P2 applies to MNE groups with annual revenues of at least € 750M (the ‘Revenue Threshold’). An MNE group consists of entities that the ultimate parent entity (‘UPE’) includes in its consolidated financial statements on a line-by-line basis (‘Consolidated’). In respect of JVs, P2 distinguishes two situations: (i) a JV that is Consolidated and (ii) a JV that is not Consolidated (‘NC JV’). In this Snippet, we solely discuss NC JVs.
The results of JVs that are not controlled exclusively by one person are usually not Consolidated but rather accounted for under the equity method. Under that method, the initial investment in the JV is recorded at cost price and then adjusted on the basis of its actual performance.
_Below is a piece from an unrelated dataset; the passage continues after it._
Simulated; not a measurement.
{"formula": "CaRuF5", "space_group": "P2_1/c", "property": "magnetic ordering temperature, exchange couplings and magnons", "method": {"name": "r²SCAN fit to collinear orders' energies, with a classical Monte Carlo", "program": "The DFT code and UppASD 6.0.2", "known_error": "On insulators in our tests, it came within a quarter of the measured ordering temperature for 8 of 17, and was mostly too high."}, "notes": ["These values belong to the calculated collinear order, which may well not be the real one, and another order would have others.", "The couplings are from the energies of collinear orders, with the relaxed crystal held. 22 runs were made, in cells of up to 56 atoms. The k-meshes have 24 to 48 points.", "The magnons are from linear spin-wave theory without anisotropy.", "The Curie–Weiss temperature is much rougher than an ordering temperature, and can have the wrong sign where couplings compete.", "A coupling's neighbours are the number of such pairs that an atom of its first site has, on average.", "With the same couplings, quantum spins S would have mean-field and Curie–Weiss temperatures (S + 1)/S times as large as these classical ones.", "The remaining notes are on the crystal's structure and ground state.", "r²SCAN can choose the wrong magnetic order, or give one to a crystal that really has none."], "caution": "The crystal's structure or ground state is in some doubt; see the notes after the results.", "structure": {"cell": {"a": 5.458, "b": 10.388, "c": 7.608, "beta": 109.69}, "sites": [["Ca", "4e", 0.0371, 0.0204, 0.2573], ["Ru", "4e", 0.388, 0.2467, 0.6017], ["F", "4e", 0.0913, 0.1211, 0.5558], ["F", "4e", 0.1398, 0.1091, -0.0015], ["F", "4e", 0.3169, 0.6389, 0.3593], ["F", "4e", 0.3744, 0.1781, 0.3475], ["F", "4e", 0.3818, 0.6027, 0.7937]], "relaxed_in": "r²SCAN", "starting_structure": "a guess, made by putting other elements into another crystal's structure, and relaxing or resizing it with learned potentials"}, "values": {"neel_temperature_K": 3.3, "mean_field_temperature_K": 7.4, "curie_weiss_temperature_K": -6.6, "model_keeps_the_order": true, "magnon_bandwidth_meV": 4.0, "fastest_magnon_speed_km_per_s": 2.1, "slowest_magnon_speed_km_per_s": 0.54, "mean_spins_with_what_they_induce_μB": {"Ru": 1.0}, "chief_couplings": [{"pair": "Ru–Ru", "distance_Å": 3.8, "neighbours": 2, "spins": "opposed", "J_meV": -0.81}, {"pair": "Ru–Ru", "distance_Å": 5.46, "neighbours": 2, "spins": "parallel", "J_meV": 0.02}, {"pair": "Ru–Ru", "distance_Å": 5.5, "neighbours": 2, "spins": "opposed", "J_meV": -0.01}, {"pair": "Ru–Ru", "distance_Å": 5.61, "neighbours": 1, "spins": "opposed", "J_meV": 0.04}, {"pair": "Ru–Ru", "distance_Å": 5.63, "neighbours": 2, "spins": "parallel", "J_meV": 0.02}, {"pair": "Ru–Ru", "distance_Å": 5.73, "neighbours": 1, "spins": "opposed", "J_meV": -0.19}, {"pair": "Ru–Ru", "distance_Å": 6.5, "neighbours": 1, "spins": "opposed", "J_meV": 0.01}, {"pair": "Ru–Ru", "distance_Å": 6.6, "neighbours": 1, "spins": "opposed", "J_meV": -0.02}, {"pair": "Ru–Ru", "distance_Å": 7.51, "neighbours": 2, "spins": "parallel", "J_meV": 0.0}, {"pair": "Ru–Ru", "distance_Å": 7.61, "neighbours": 2, "spins": "parallel", "J_meV": 0.02}, {"pair": "Ru–Ru", "distance_Å": 7.63, "neighbours": 2, "spins": "parallel", "J_meV": 0.0}, {"pair": "Ru–Ru", "distance_Å": 7.72, "neighbours": 3, "spins": "33% opposed", "J_meV": 0.0}]}, "ground_state": {"method": "r²SCAN", "program": "dft", "energy_above_hull_meV_per_atom": 38, "magnetic_order": "antiferromagnetic", "kind_of_order_is_decided_in_this_method": false}, "notes_on_the_results": {"notes": ["They are fitted to E = −Σ J e·e over pairs of unit vectors, so a positive J favours parallel spins. There are 13 couplings, out to 7.7 Å, which take in those of longer bonds. The fit has no separate term for one bond within that reach, at 7.63 Å, so its coupling is either missing or taken in by others. The fit misses the energies by 0.00 meV per spin, where those energies span 1.8 meV per spin.", "All of one atom's couplings add up to: Ru +1.92 meV. In such a sum each counts as positive where it favours this order. In the model, parallel spins lie 1.8 meV per spin above this order, with the structure held.", "In the model this order is stable against every small turn, so no spiral, canting or other order lies lower.", "The remaining notes are on the crystal's structure and ground state.", "The magnetic order is undecided, since the lowest states are too close to rank with confidence.", "The gap depends on the order: in r²SCAN and on the same k-points, another state, with a net moment of 0.5 μB per formula unit, has a gap that is 0.13 eV narrower.", "Without a U, the gap in r²SCAN of a compound with moments on an open d shell can be several times too narrow.", "The ground state leaves out spin–orbit coupling, which is strong on Ru, and can change or remove the moments, and with them the order and any gap."]}, "run_times": {"this_property": ["r²SCAN single point, 22 runs (spin-polarised): from 17 s (28 atoms, 48 k-points) to 40 s (56 atoms, 24 k-points) on 16 vCPUs, summing to 11 min.", "UppASD, classical Heisenberg Monte Carlo temperature scan with the model's ground state and spin waves (4 spins and 42 couplings per cell, supercells of some thousands of spins): 25 s on 16 vCPUs (AMD EPYC).", "Together these used 3.1 vCPU-hours."]}}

Absent a special rule, NC JVs would be fully excluded from the scope of P2 as they are not Consolidated. P2 contains a specific rule (the ‘JV Rule’) to prevent that NC JVs fall outside the scope of P2. The definition of a JV under the P2 rules is broader than the general definition of a JV for accounting purposes. The JV Rule applies if the following three cumulative requirements are met:
- JV results are reported under the equity method;
- The UPE’s (in)direct ownership interest in JV represents at least 50% ; and
- JV is not the UPE of an MNE in scope of P2 (i.e., JV and its (in)direct in-scope subsidiaries do not meet the Revenue Threshold)
If the above requirements are met, the effective tax rate (‘ETR’) is computed as if the NC JV is the UPE of a separate MNE group. The ETR of the NC JV and its subsidiaries (‘JV Subs’), together ‘JV Group’, is determined separate from other in-scope entities of the MNE group in the same jurisdiction. In the absence of a domestic top-up tax at the level of the JV Group, top-up tax (‘TT’) is still collected from the UPE of the main MNE group under the regular P2 charging mechanism (i.e., either the income inclusion rule ('IIR’) or the undertaxed profits rule) as illustrated in the next example.
Assume that A and B both (i) hold a 50% interest in an NC JV, (ii) apply the equity method and (iii) are located in a P2 country. NC JV holds a 90% interest in a low-taxed JV Sub with 100 of profits and an ETR of 5%. JV Sub is not located in a P2 country. As a first step, the TT will be calculated at the level of NC JV. This TT is equal to 90 [(15%-5%) x 100 x 90%]. As a next step, the TT due is allocated to A and B under the IIR in line with their ownership percentage (i.e., 45 of TT will be allocated to both A and B).